CN112762140A

CN112762140A - Dual mass flywheel with pressed-in flexplates

Info

Publication number: CN112762140A
Application number: CN202011111275.4A
Authority: CN
Inventors: 文森特·芬德-奥伯勒; 克里斯蒂安·巴尔曼
Original assignee: Schaeffler Technologies AG and Co KG
Current assignee: Schaeffler Technologies AG and Co KG
Priority date: 2019-10-21
Filing date: 2020-10-16
Publication date: 2021-05-07
Also published as: DE102019128346A1

Abstract

The invention relates to a dual mass flywheel (1) having pressed-in flexplates, having a primary side (2) and a secondary side (3) which can be rotated in a limited manner relative to one another against the force of an energy store (4), wherein the primary side (2) comprises a primary cover (6) and a rotationally fixed and axially elastic primary flange (5), in which case the axial construction dimension is reduced by fastening the primary flange (5) to the primary cover (6).

Description

Dual mass flywheel with pressed-in flexplates

Technical Field

The invention relates to a dual mass flywheel having a primary side and a secondary side which can be rotated in a limited manner relative to one another against the force of an energy store, wherein the primary side comprises a primary cover and a rotationally fixed and axially elastic primary flange.

Background

Dual-mass flywheels are used in the drive train of a motor vehicle as dampers against torsional vibrations, wherein a dual-mass flywheel is usually arranged between the crankshaft of an internal combustion engine driving the motor vehicle and a vehicle clutch or an auxiliary drive upstream of a transmission. Torsional vibrations caused by the uneven drive torque of an internal combustion engine, which is usually embodied as a piston engine, are eliminated by the primary mass part and the secondary mass part being able to rotate relative to one another counter to the spring force and, if necessary, also counter to dry friction. The primary mass part of a dual mass flywheel is designed in the prior art in multiple parts in generic dual mass flywheels and comprises a primary mass cover and a primary mass metal plate which are welded to one another. The primary mass plate comprises a primary disc which is firmly riveted to an axially flexible primary flange, a so-called flexplate. The flexplate, optionally together with further components, such as a centering hub for the secondary side, is screwed to the crankshaft.

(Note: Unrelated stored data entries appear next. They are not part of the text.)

DFT results

According to PBEsol, Be2CdHgS4 (I-4) has an elastic constant C13 of 61.40 GPa, an elastic constant C33 of 94.88 GPa, an elastic constant C44 of 44.47 GPa, a ν_VRH of 0.306, a polycrystalline longitudinal elastic wave velocity vl of 4.909 km s⁻¹ and an aggregate shear-wave velocity VS of 2.596 km s⁻¹. According to PBEsol, CsLuO2 (P63/mmc) has an elastic constant C13 of 36.09 GPa, an elastic constant C33 of 172.1 GPa, an elastic constant C44 of 25.76 GPa, a ν_VRH of 0.277, a polycrystalline longitudinal elastic wave velocity vl of 4.371 km s⁻¹ and an aggregate shear-wave velocity VS of 2.427 km s⁻¹. According to HSEsol, Cu2AlBSe4 (I-4) has an elastic constant C13 of 70.31 GPa, an elastic constant C33 of 124.6 GPa, an elastic constant C44 of 53.20 GPa, a ν_VRH of 0.298, a polycrystalline longitudinal elastic wave velocity vl of 5.135 km s⁻¹ and an aggregate shear-wave velocity VS of 2.756 km s⁻¹. At the PBEsol level, GdIr2Ga2 (I4/mmm) shows an elastic constant C13 of 116.7 GPa, an elastic constant C33 of 221.5 GPa, an elastic constant C44 of 50.67 GPa, a max. atomic spin moment ms of 6.988 μB, a ν_VRH of 0.336 and a polycrystalline longitudinal elastic wave velocity vl of 4.124 km s⁻¹.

DFT results

Li8TaO6 in P-1 by HSE06 with independent particles -> HSE06 high-frequency dielectric constant in the independent-particle approximation 3.22, HSE06 absorption coefficient at 193 nm 2.43 per μm
zinc aluminum telluride (ZnAl2Te4) in Pc by HSE06 with independent particles -> HSE06 high-frequency dielectric constant in the independent-particle approximation 6.87, HSE06 absorption coefficient at 193 nm 153.84 per μm
CuAl2AsSe2 in I-4m2 by HSE06 with independent particles -> HSE06 high-frequency dielectric constant in the independent-particle approximation 6.55, HSE06 absorption coefficient at 248 nm 79.28 per μm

Such a flexible plate mostly comprises a plurality of metal plate layers riveted to the primary disc.

In wet DCT (Dual Clutch Transmission) and hybrid applications, only axially narrow installation space is usually available.

Disclosure of Invention

The aim of the invention is therefore to reduce the axial dimensions of the structure.

This object is achieved by a dual mass flywheel according to claim 1. Preferred embodiments, embodiments or improvements of the invention are specified in the dependent claims.

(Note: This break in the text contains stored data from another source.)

Calculated properties

ScNiAl (space group P31m), Ga_{Al}, substitution level 1/9
functional: r2SCAN meta-GGA
remark: doubtful: the cell's symmetry or starting geometry may have kept it from a lower structure
D(E) averaged from about 0.4 eV below to about 0.4 eV above E_F: 0.668 states/eV per atom

TaNbP₂ (space group Pc), (010) surface plane, film thickness 4.7 Å
functional: HSE06 hybrid DFT
theoretical electronic band gap: 0.00 eV

CrRuIrGa, film, in (110) orientation,, roughly 10 angstroms thick
functional: r2SCAN meta-GGA
remark: not the ground state
magnetic moment: 0.59 Bohr magnetons per atom

OsSi₂ (osmium disilicide) (space group Cmce), Mn_{Os} (site 2 of 2), substitution level 1/8
functional: BEEF-vdW
theoretical highest occupied to lowest unoccupied eigenvalue gap: 0.250 eV

tetragonal barium yttrium tantalate, Ca_{Y}, substitution level 1/4
functional: r2SCAN meta-GGA
lattice parameter a: 5.975 angstrom
cell length c: 8.497 angstrom
average of the 6 shortest interatomic distances from the doping site: 2.287 angstrom
per-atom volume change ΔV/V_0: 0.529 %

InGaSeTe (space group P6₃mc), Cd_{In}, substitution level 1/8
functional: r2SCAN+D3(BJ)
remark: doubtful: the moment doesn't fit the electron count, so bands are partly filled on this k-mesh
total magnetic moment per cell: 0.556 μ_B
largest local spin magnetic moment μ_spin: 0.034 μ_B

HgZn₇S₆Se₂ (space group P3m1), v_{Se}× (site 2 of 2), 48-atom supercell, referenced to the pure elements
functional: mBEEF
remark: doubtful: it includes the strain energy of another functional's geometry
E_form: 3.48 eV

CdBe₂S₃ (space group Cc)
functional: r2SCAN meta-GGA
hole conductivity effective mass (directional harmonic mean): 0.616 m_e

Pd5CuIn4 (space group P4/mmm)
functional: PET-MAD-S 1.6 (machine-learned potential)
B_0: 120 GPa

ZnAl5 (space group P2/m)
functional: vdW-DF-cx
D(E) averaged from about 0.4 eV below to about 0.4 eV above E_F: 0.356 states/eV per atom

CaLa₃Se₄ (space group Pm3̄m), v_{Ca}×, 32-atom supercell, referenced to the pure elements
functional: r2SCAN meta-GGA
E_form: 1.34 eV

Lu₂Te₃ (lutetium(III) telluride) (space group R3̄), (112̄0) surface plane, film thickness 11.0 Å
functional: HSE06 hybrid DFT
theoretical electronic band gap: 1.80 eV

Sc2Se3 (space group C2/c), neutral Sc vacancy (site 1 of 2), 30-atom cell, Se-rich
functional: r2SCAN meta-GGA
E_form: 2.70 eV

Cu2P (space group Fm-3m), (111) surface, 6.2 Å film
functional: TM
workfunction: 5.07 eV

NaBi2 (space group Fd-3m), Pb substituting for Bi, 1 in 16
functional: DFT-LDA
remark: doubtful
energy of substitution: 0.25 eV

Ti2Mn3Te4 (space group Cm)
functional: MACE-MPA-0 (machine-learned potential)
G_VRH: 22.94 GPa
modulus of elasticity (Hill average): 58.14 GPa
highest phonon frequency at q = 0 for the cell used in the calculation: 211.4 cm-1
mixing energy relative to Ti₅Te₄ and Mn₅Te₄ in the I4/m structure: -27.95 meV atom⁻¹
ν_VRH: 0.267
longitudinal acoustic velocity (polycrystalline average): 3.325 km s⁻¹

Crystal	Symmetry	System	Theory	Result
VNi2Al	P4/mmm	-2% biaxial strain in the (001) plane	r²SCAN	a-axis lattice constant 2.597 Å; lattice constant c 6.857 Å; density 7.014 g/cc; average nearest-neighbor distance 2.489 Å; d_min(Al–first shell) 2.466 Å; distance from Al to its farthest first-shell neighbor 2.597 Å
ordered ZnS0.5Te0.5	I-42d, No. 122	-	PET-MAD-S 1.6+D3(BJ) (machine-learned potential)	VRH shear modulus G 28.31 GPa; VRH Young's modulus 73.61 GPa; C11 84.96 GPa; C12 49.12 GPa; C13 49.78 GPa; C33 84.86 GPa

DFT results

Crystal & Symmetry & System & Functional & N(E) within ~0.4 eV of E$_{F}$ [states/eV per atom] \\
\hline
barium bismuthate & P$\bar{1}$ & Bi-site P (P$_{\mathrm{Bi}}$) (site 2 of 2), 1 in every 6 substituted & GGA-PBEsol & 0.075 \\
Ni3 Ta1 & P6$_{3}$/mmc & Ta-site Nb (Nb$_{\mathrm{Ta}}$), 1 in every 6 substituted & HSE & 0.316 \\
S2 Sn3 Te2 & P$\bar{1}$ & Te-site Se (Se$_{\mathrm{Te}}$), 1 in every 10 substituted & r²SCAN+D3(BJ) & 0.341 \\
C4 Hf3 W1 & C2/m & - & GGA-PBEsol & 0.225 \\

The above-mentioned problem is solved in particular by a dual mass flywheel as follows: it has a primary side and a secondary side which can be rotated in a limited manner relative to one another against the force of the energy store, wherein the primary side comprises a primary cover and a rotationally fixed and axially elastic primary flange, wherein the primary flange is (directly) fastened to the primary cover. Instead of riveting the flexplate to the primary disk which is subsequently welded to the primary mass cover, the primary flange corresponding to the flexplate is connected directly to the primary cover in a friction-locked (reibschlussing), form-locked (formschlussig) or material-locked (stoffschlussig) manner.

The solution according to the invention improves the rotational bending fatigue strength (biegoumlausetigkeit), especially in wet DCT and hybrid applications. Furthermore, costs are reduced by using thinner raw materials for the primary flywheel mass, and the splash seal is improved.

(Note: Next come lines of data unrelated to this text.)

crystal & space group & system & theory & remark & effective mass of electrons [mₑ] & observed \\
\hline
F4K2O2Te & No. 87 & keeping the Rb2TeO2F4 lattice & PBEsol & - & 0.93 & - \\
Mg2HgZnSe4 & R3m & - & PBEsol & - & 0.08 & - \\
Br5Cs2In & No. 123 & keeping the Cs2InCl5 lattice & HSE06 & - & 0.44 & - \\
CaCd4O8Sr3 & No. 6 & keeping the Sr3CaZn4O8 lattice & PBEsol & - & 0.29 & - \\
Br3I3K2S & No. 42 & (001) plane strained biaxially by +2.4%, remaining dimensions unchanged & PBEsol & - & 0.25 & - \\
C4H4I2 & No. 2 & - & r2SCAN+D3(BJ) & - & 1.54 & - \\
scandium thiophosphate & No. 2 & - & GLLB-SC & - & 0.95 & - \\
Pb5SSe3Te & No. 107 & - & LAK & - & 0.37 & - \\
C2H12Ga2N2 & No. 14 & under 2 GPa & r2SCAN+D3(BJ) & doubtful & 1.44 & - \\
C6H4Te4 & P21/c & - & r2SCAN+D3(BJ) & - & 0.88 & - \\
F4KLa & No. 123 & - & HSE06 & - & 0.64 & - \\
Ba4GeBr10 & I4/m & - & r2SCAN & - & 1.56 & - \\
BrF2Rb & No. 166 & - & vdW-DF-cx & - & 1.23 & - \\
MgCdSn2O6 & R3 & - & HSE06 & - & 0.27 & - \\
ST12 germanium & - & +1% (001) biaxial strain & r2SCAN & - & 0.09 & unstrained Ge (Fd-3m): electron mass = 0.12 mₑ (a conductivity mass) \\
B1 zinc(II) oxide & - & uniaxial strain ε = -1.5% along [111] & TASK & - & 0.25 & unstrained ZnO (wurtzite, P63mc): electron mass = 0.28 m_e (isotropic) \\
ferroelectric orthorhombic zirconium oxide & - & +1.5% (010) biaxial strain & revTPSS & doubtful & 1.30 & - \\
AlGeHSr & No. 156 & +2% (10-10) biaxial strain & PBEsol & - & 0.21 & - \\
GeHfMg2O6 & No. 146 & uniaxial strain ε = +1.2% along [0001] & HSE06 & - & 0.46 & - \\
KBaP & F-43m & +1.2% biaxial strain in the (110) plane & HSE06 & - & 0.26 & - \\
IPbSbSe2 & No. 12 & under 4.5 GPa & PBEsol & - & 0.20 & - \\
Ag2CuO4P & No. 1 & uniaxial strain ε = -1.6% along [001] & r2SCAN & - & 0.94 & - \\
Ga5Al3Te3Se5 & P3m1 & +1.2% shear strain between [11-20] and [1-100] & rev-vdW-DF2 & - & 0.12 & - \\
STe2Zn3 & No. 21 & - & PBEsol & - & 0.07 & - \\
AgAsCsRb & No. 11 & - & r2SCAN & doubtful & 0.37 & - \\
C6H18I2N2Pd & No. 12 & - & r2SCAN+rVV10 & - & 0.57 & - \\
SrSn3Ti4O12 & Amm2 & -0.5% uniaxial strain along [010] & PBEsol & doubtful & 1.14 & - \\
Cd2Hg2STe3 & No. 156 & - & HSE06 & doubtful: the gap is so narrow that the bands may be inverted & 0.04 & - \\
BaCaO6Ti2 & No. 99 & - & PBEsol & doubtful & 0.60 & - \\
C5H4O3 & P21/c & - & r2SCAN+D4 & doubtful & 3.09 & - \\
SnPt2S3Se3 & P3m1 & - & r2SCAN+D3(BJ)-ATM & - & 0.49 & - \\
GeHf2O8Si & No. 51 & - & r2SCAN & - & 0.46 & - \\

First-principles data

## half-Heusler SnIrNb
DFT-r2SCAN results
polycrystalline Poisson's ratio ν (Hill average): 0.317
polycrystalline longitudinal sound velocity: 5.108 km s⁻¹
transverse elastic wave velocity in the polycrystal: 2.643 km s⁻¹
Θ_D (elastic): 325.0 K

## NiO2 (nickel dioxide) [#186], under biaxial strain of -1.5% in the (0001) plane
r²SCAN+rVV10 results
calculated band gap E_g: 1.46 eV

## AgLuSrSe3 [#63], constrained to the SrLaAgSe3 lattice
DFT-r2SCAN results
calculated band gap E_g: 1.98 eV

## A15 PtNb3 [#223]
DFT (LDA) results
mean density of states in a window of roughly ±0.2 eV centred on E_F: 1.262 states/eV per atom
shear modulus (VRH average): 87.57 GPa
isotropic Young's modulus in the Voigt–Reuss–Hill (VRH) scheme: 233.9 GPa
C11: 428.6 GPa
C12: 141.5 GPa
C44: 62.18 GPa

## BaZnO2 (barium zincate) [#63], P = 8 GPa
DFT-HSE06 results
calculated band gap E_g: 4.17 eV

## Sc2SbSe [P4/mmm], on the lattice of In2SbSe
DFT-r2SCAN results
remark: without LO-TO splitting
highest-frequency Γ mode without LO–TO splitting: 203 cm^-1

## Tl3KBr4 [#221]
DFT-r2SCAN results
average electron effective mass: 0.32 mₑ

## Al3AgCu2S6 [#5]
SevenNet-l3i5 (machine-learned potential) results
transverse elastic wave velocity in the polycrystal: 2.699 km s⁻¹
Θ_D (elastic): 334.6 K

## HfO2 [Pca21]
DFT-PBEsol results
calculated band gap E_g: 4.33 eV
experiment: HfO2 (phase not stated): band gap 5.55 eV

## zincblende Si0.5Ge0.5 [#216], (110) in-plane biaxial strain of +2%, no out-of-plane cell relaxation
DFT-PBEsol results
strain-induced change in total energy: 10.32 meV per atom
average in-plane stress (σ_xx + σ_yy)/2 (tensile > 0): 3.732 GPa

## chalcopyrite copper gallium selenide, under biaxial strain of +1.5% in the (110) plane
DFT-PBEsol results
atomic volume: 21.9 Å³ per atom
experiment: unstrained CuGaSe2 (I-42d): volume 21.76 Å³/atom (293 K, diffraction)

## BiIn2LaTe4 [#10], (001) in-plane biaxial strain of +3.6%, no out-of-plane cell relaxation
DFT-r2SCAN results
strain-induced change in total energy: 19.31 meV per atom
average in-plane stress (σ_xx + σ_yy)/2 (tensile > 0): 2.239 GPa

DFT results

r2SCAN+rVV10 run on (010) orthorhombic Ta2O5 surface (Cmmm), 12.9 Å film finished: calculated E_g^dir = 2.428 eV; vs observed: bulk Ta2O5 (Amm2): band gap = 4.0 eV (powder, diffuse reflectance)
DFT-LDA run on (11-20) trigonal InSc2N3 surface (P3m1), 3.4 Å film finished: calculated E_g^dir = 1.476 eV
HSE06@PBE run on NaBiS2 (R-3m), (11-20) surface, 8.0 Å film finished: calculated E_g^dir = 2.667 eV; vs observed: NaBiS2 (alloy, Fm-3m): band gap = 1.4 eV (nanostructure, optical absorption)
HSEsol run on InAlO3 (R3m), (11-20) surface, 9.8 Å film finished: calculated E_g^dir = 2.767 eV
DFT (PBE) run on (11-20) trigonal GaAlNAs surface (P3m1), 7.0 Å film finished: calculated E_g^dir = 0.946 eV
PBE0@PBE run on (001) NaCl surface, 5.6 Å film finished: calculated E_g^dir = 7.155 eV; vs observed: bulk NaCl (NaCl structure, Fm-3m): band gap = 8.5 eV (approximate value)
HSE06@PBE run on monoclinic YBi2SbS6 (Cm) finished: calculated E_g^dir = 1.672 eV
HSE06@PBE run on MgO, (110)-oriented slab, about 8 Å thick, with Cd for the outermost Mg finished: calculated E_g^dir = 2.416 eV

DFT results

antiperovskite Ba3SnO by CAM-B3LYP => atomic volume 33.4 Å³/atom [measured: volume 32.34 Å³/atom (diffraction)]
SnSi9 [Imm2] by r2SCAN meta-GGA => atomic volume 21.4 Å³/atom
AgPbSeF [P4/nmm] by MS2 => calculated direct band gap 1.695 eV
BaSrMgMoO6 [F-43m] by MS0 => me* 1.13 mₑ
Zr2S3Se [Pm] by r2SCAN+rVV10 (remark: without LO-TO splitting) => highest-frequency Γ mode without LO–TO splitting 323 1/cm
RbYSTe [R3m], on the lattice of CsYSTe by HSE06 hybrid DFT => calculated direct band gap 2.458 eV
LiSe3S5 [P1] by r2SCAN+D3(BJ) => incompressibility 23 GPa
AgAuSn2 [P4/mmm], constrained to the AgInSn2 lattice by WC (remark: doubtful) => average Fermi velocity 8.055 10⁵ m/s
NiPtPd8Bi2 [C2/m], under an applied pressure of 1.5 GPa by HSE06 hybrid DFT => electronic density of states near the Fermi level (within about 0.4 eV) 0.503 states/eV per atom
InAl2 [I4/mmm] by r2SCAN meta-GGA => atomic volume 19.3 Å³/atom
CuZn2AlS4 [I-4] by DFT (PBEsol) => formation energy per atom -0.83 eV atom⁻¹
In3AlN2SbP [Cm] by DFT (PBEsol) => lowest optical-branch frequency at the BZ center (negative for an imaginary mode) 48.23 1/cm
Ca4H6BrCl (C2/m), uniaxial [010] strain of -3% by B3PW91 => computed bandgap 3.00 eV
Mg3Pd4Al2 (P-3m1) by PET-MAD-S 1.6 (machine-learned potential) => volume 15.4 Å³ per atom
LiNbRhTl (F-43m) by MS0 => volume 15.8 Å³ per atom
Ga5N2PAs2 (R3m) by PBEsol => formation energy per atom -0.16 eV atom⁻¹
Mo2WVSe5Te3 (Pm), pressurized to 4.5 GPa by mBEEF (remark: doubtful: the average over energy may be far from the value at the Fermi level itself, and can even change the other way) => electronic density of states near the Fermi level (within about 0.4 eV) 0.371 states/eV per atom
Pb2CdSTe2 (I4/mmm) by r2SCAN => m_e* 0.18 mₑ
C5H7Br2N5 (Pnma) by rVV10 => m_e* 2.39 mₑ
Rb2AgF5 (P4/mmm), -1.5% uniaxial strain along [100] by r2SCAN => volume 19.3 Å³ per atom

According to HSE06+D3(BJ), a near-interfacial H_i defect in the a-HfO2/single-layer MoS2 heterostructure (4.3 Å into the amorphous HfO2 from interface 1, bonded to 1 Hf + 1 O at charge +1, bonded to 2 Hf at charge -1) (remark: one site in one model; a metastable level; its depth differs with its charge; this method missed its lab check) has a defect level (0/-1) above the valence band edge of monolayer MoS2 of 0.78 eV, a transition level below conduction band of monolayer MoS2 (0/-1) of 1.34 eV, a thermodynamic transition level ε(0/-1) relative to the valence band maximum of amorphous HfO2 of 1.63 eV and a (0/-1) charge transition level below the CBM of amorphous HfO2 of 3.92 eV.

The primary flange preferably does not have a primary staking hole.

The energy store is preferably an arc spring which is supported on at least one arc spring stop on the primary side and on at least one flange limb on the secondary side. Preferably, the primary flange contacts the arcuate spring on a side facing the crankshaft, and correspondingly the primary cover contacts the arcuate spring on a side facing away from the crankshaft. In an embodiment of the invention, at least one flange wing contacts the arc spring axially non-centrally and biased towards the crankshaft. The arc-shaped spring stop is designed axially higher in the embodiment of the invention than in the embodiment according to the prior art. Thus, the arcuate spring stop on the primary flange may be dispensed with.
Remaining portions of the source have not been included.